The last half of the 20th century saw dramatic progress in understanding the evolution and even the formation of stars. The first half of the 21st will herald similar advances in understanding the evolution and formation of galaxies. These systems are sufficiently more complicated and distant than stars that empirical, observation- driven data must play a relatively larger role than theory. (Stellar structure and evolution are rarely influenced by external circumstances. Isolated stars, for example, hardly ever experience close encounters. Galaxies often do, and their motions are often dominated by dark matter we know little about.)

Since galaxies have a wide range of (evolving) properties, we need to study large samples of them. Fortunately, they are so numerous that deep field surveys with large array detectors can provide such samples, often spanning a wide range of redshift simultaneously. Two of the most fundamental observables to derive from galaxy surveys are 1) their luminosity function (a measure of their population of formed stars) and 2) their rates of recent and ongoing star formation. In deep fields we can study how both of these evolve through cosmic time.

Of the results obtained from the Hubble Deep Field (HDF), the most far-reaching is that the star formation rate is high at z ~ 3 ([20], [21]), with a possible decline at z ~ 4. When combined with low-redshift data (e.g. [18]), there is evidence for a peak in the comoving SFR at z approx 1 - 2, around a third of the Hubble Time. The apparent resemblance between this star formation rate curve and the evolution of quasars has been noted.

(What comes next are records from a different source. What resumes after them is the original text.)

With HSE06, we obtain for the point defect Mn_Sb (site 4 of 4) in Sb4Te3 (space group C2/m) (1 of 24 replaced) (remark: doubtful: it includes the strain energy of another functional's geometry) a substitutional energy of -1.16 eV.
Calculations on Hg substituting for Al in Al2O3 (space group Pbcn) (1 in 16) with r²SCAN+D3(BJ) (remark: doubtful: the cell isn't fully relaxed) yield a total spin magnetic moment of the cell of 1 μ_B and a largest single-site spin moment (m_max) of 0.233 μ_B.
With PBEsol, we obtain for a Cs2KRhCl6(110) slab (space group Fm-3m) (7.4 Å thick layer) a theoretical lowest direct bandgap of 1.670 eV.
With PBEsol, we obtain for the point defect Au_Zn (site 2 of 5) in Ca2NiZn7 (space group C222) (1 of 21 replaced) (remark: doubtful) a substitutional energy of -0.50 eV.
Calculations on a CrTi2ZrN4(11-20) slab (space group R3m) (4.6 Å thick layer) with BLYP yield a magnetic moment of 0.07 μB/atom.
With PBEsol, we obtain for CuAgGeS3 (space group P1) a Cu2GeS3–Ag2GeS3 mixing energy (Imm2 endmembers as reference) of -0.640 meV per atom.
Calculations on an Ir2CoZn(110) slab (space group P4mm) (5.7 Å thick layer) with HSEsol yield a theoretical bandgap energy of 0.00 eV.
With MACE-MPA-0 (machine-learned potential), we obtain for the point defect Zr_Hf in CuBiHfS4 (space group Imma) (1 of 4 replaced) a substitutional energy of 0.11 eV.
With PBEsol, we obtain for an ordered Cs0.5Rb0.5InO(010) slab (space group Cm) (3.6 Å thick layer) (remark: doubtful: the cells may differ in a second way, such as a distortion that only some of them made, so their differences needn't come from the stated change) an ionization potential (IP) of 3.14 eV.
With PBEsol, we obtain for the neutral point defect C_i in Zr8CO3 (space group C2/m) (36-atom simulation cell) a N(E) within ~0.4 eV of E_F of 0.568 states/eV per atom.
Calculations on La6InSn2 (space group P-62m) with HSE06 (remark: doubtful: it includes the strain energy of another functional's geometry) yield a formation enthalpy of -0.63 eV/atom.
Calculations on Pb5MgTeSe3S2 (space group I4mm) with r2SCAN (remark: doubtful: the cell and its end members may not have kept one structure) yield a Pb5MgSe3S3–Pb5MgTe3Se3 mixing energy (P4/mmm endmembers as reference) of 10.55 meV per atom.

Simulation summary

r2SCAN meta-GGA predicts that ordered Os2Al0.5Ga0.5O4 (F-43m) has a calculated band gap of 0.00 eV.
Formula & Symmetry & Case & Method & Density of states within about 0.2 eV of the Fermi level [states/eV per atom] \\
\hline
TiHfSi$_{4}$ & Amm2 & (010) facet, 3.6 Å thick film & PBEsol & 0.926 \\
TiTa$_{2}$Ge$_{2}$Si$_{4}$ & C222 & (001) facet, 6.7 Å thick film & PBE & 0.917 \\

Calculated properties

Formula	Symmetry	Case	Functional	Remark	Result
D019 Fe3Ga(10-10) surface	P63/mmc	13.2 Å thin film	MACE-MPA-0 (machine-learned potential)	-	surface formation energy 1.6 J/m2
UMoC2	Pnma	(001) surface, 11.0 Å film	SCAN+rVV10	doubtful: it includes the strain energy of another functional's geometry	surface formation energy 3.4 J/m2
monoclinic Ag2Co2TeO6	C2/m	-	DFT (r2SCAN)	-	calculated band gap 0.4 eV
cubic AgAt (silver astatide)	F-43m	-	HLE17	-	calculated smallest direct gap 1.912 eV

AlInN5Sc2Y [C2/m, No. 12] was studied in DFT-r2SCAN, where its cell volume per atom equals 12 Å^3/atom.

Within DFT-PBEsol, Al3Fe8 [R-3m, No. 166] is found to have a cell volume per atom of 11 Å^3/atom.

Within r2SCAN+rVV10, CrInS3 [Cmc21, No. 36] is found to have a cell volume per atom of 21 Å^3/atom.

ordered Cd0.2Zn0.8O [I4/mmm, No. 139] was studied in DFT-r2SCAN, where its cell volume per atom equals 11 Å^3/atom.

When IrSbS (Pca21) is measured, the volume is 18.23 Å³/atom (diffraction). Within DFT-r2SCAN, tolovkite (IrSbS) [P213] is found to have a cell volume per atom of 19 Å^3/atom.

Within r2SCAN+D3(BJ), Al2GaS3 [C2/m, No. 12] is found to have a cell volume per atom of 22 Å^3/atom.

CaMgFe6O10 [Amm2] was studied in DFT-PBEsol (remark: doubtful), where its cell volume per atom equals 10 Å^3/atom.

Within GFN1-xTB (tight binding), ordered Sn0.5Ge0.5Si2N4 [Pm, No. 6] is found to have a cell volume per atom of 12 Å^3/atom.

Ti4CuAl3 [R3m] was studied in PET-OMAD-S (machine-learned potential), where its cell volume per atom equals 16 Å^3/atom.

Cu3Pd5Sn3 [Cm, No. 8] was studied in DFT-r2SCAN, where its cell volume per atom equals 16 Å^3/atom.

Within PET-OMat-S (machine-learned potential), Co4MnNi2 [Cm, No. 8] is found to have a cell volume per atom of 11 Å^3/atom.

Within vdW-DF2, Ge2Hf10Sn4TiZr [Imm2, No. 44] is found to have a cell volume per atom of 22 Å^3/atom.

Al2MgTe4 [C2, No. 5] was studied in DFT-r2SCAN, where its cell volume per atom equals 33 Å^3/atom.

Within LAK, ordered CaPdAl2Si0.5Ge0.5 [Amm2, No. 38] is found to have a cell volume per atom of 19 Å^3/atom.

Within PET-OMAD-S (machine-learned potential), As2InRbZn [C2/m, No. 12] is found to have a cell volume per atom of 28 Å^3/atom.

CCrNNb [R3m, No. 160] was studied in DFT-r2SCAN, where its cell volume per atom equals 10 Å^3/atom.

First-principles data

Crystal & Space group & Functional & Heyd–Scuseria–Ernzerhof (HSE06) energy gap Eg [eV] \\
\hline
tetragonal Rb2MnBr5 & P4/mmm & hybrid DFT (HSE06) & 1.42 \\
FeB2O3F2 & Cm & hybrid DFT (HSE06) & 4.34 \\
tetragonal NiTiN2 & I41/amd & hybrid DFT (HSE06) & 1.78 \\
tetragonal SrCoN & P42/mmc & hybrid DFT (HSE06) & 0.62 \\
Ba2CuReO6 & I4mm & hybrid DFT (HSE06) & 1.27 \\
Li11Ni4Te3O19 & P1 & hybrid DFT (HSE06) & 2.53 \\
trigonal Rb3As2Cl9 & P-3m1 & hybrid DFT (HSE06) & 3.06 \\
orthorhombic Mg5Ni2O8 & Immm & hybrid DFT (HSE06) & 2.50 \\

Computed values

crystal & space group & method & result \\
\hline
MgAg$_6$Ge & P4/mmm, no. 123 & r2SCAN meta-GGA & ⟨V$_{Bader}$⟩(Mg) 6.2 Å3; ⟨V$_{Bader}$⟩(Ag) 19.2 Å3; ⟨V$_{Bader}$⟩(Ge) 18.1 Å3 \\
Sr$_3$RhAg$_2$ & Pnma, no. 62 & r2SCAN meta-GGA & ⟨V$_{Bader}$⟩(Sr) 23.0 Å3; ⟨V$_{Bader}$⟩(Rh) 31.4 Å3; ⟨V$_{Bader}$⟩(Ag) 40.3 Å3 \\
La8Rh5Ir & I-4 & r2SCAN meta-GGA & ⟨V$_{Bader}$⟩(La) 23.2 Å3; ⟨V$_{Bader}$⟩(Rh) 29.3 Å3; ⟨V$_{Bader}$⟩(Ir) 31.3 Å3 \\
Mg$_6$ZnFeO$_8$ & Cmmm, no. 65 & r2SCAN+U & ⟨V$_{Bader}$⟩(Mg) 4.5 Å3; ⟨V$_{Bader}$⟩(Zn) 8.3 Å3; ⟨V$_{Bader}$⟩(Fe) 8.9 Å3; ⟨V$_{Bader}$⟩(O) 13.4 Å3 \\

Computed values

At the r²SCAN+rVV10 level, the reaction Na-O + H2O → Na-OH + H-O of one molecule with one Na-O bond in amorphous-phase Na2Si2O5 (at one 2.23 Å bond picked as typical, with the attacked Na bonded to 5 O, and the leaving O to 1 Si and 3 Na at angles of 97°, 97° and 134° to the bond, before the molecule comes) (remark: a learned potential made the glass) shows a QTAIM charge of the attacked Na center of 0.88 e and a q_Bader(leaving O) of -1.62 e.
Simulation summary

1. ZrGe2O6 [Cm, No. 8]: r²SCAN density 5.622 g/cm³, mean distance to the nearest neighbour 1.863 Å, lattice constant a 9.528 Å, lattice constant b 3.594 Å, lattice constant c 6.594 Å, β of the conventional cell 119.5 °
2. CsNaH2I4 [I422]: r²SCAN density 3.673 g/cm³, mean distance to the nearest neighbour 2.383 Å, lattice constant a 8.176 Å, lattice constant c 9.003 Å, mean distance from the Na site to its 8 nearest neighbours 3.792 Å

{"formula": "Li₂BaTiO₄", "sg": "I4̄2m", "xc": "r²SCAN", "density ρ [g/cm^3]": 4.11, "decomposition energy (negative if stable) [meV/atom]": 29, "energy of cohesion [eV/atom]": 5.52}
{"formula": "PbBr2", "sg": "Pnnm", "xc": "optB86b-vdW", "density ρ [g/cm^3]": 5.58, "decomposition energy (negative if stable) [meV/atom]": 45, "experimental value": "PbBr2 (orthorhombic, Pnma): density = 6.69 g/cm³ (298 K)"}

For both of the main goals in the study of galaxy evolution-measuring the stellar population, and its first time derivative-observations with large-format (e.g.million-pixel) infrared detectors are essential. I will illustrate this by reviewing several applications of infrared observations. Some of these were also discussed at a Tokyo conference of the Birth and Evolution of the Universe ([24]). Even though only two years have passed, so many advances have been made, that an update is due.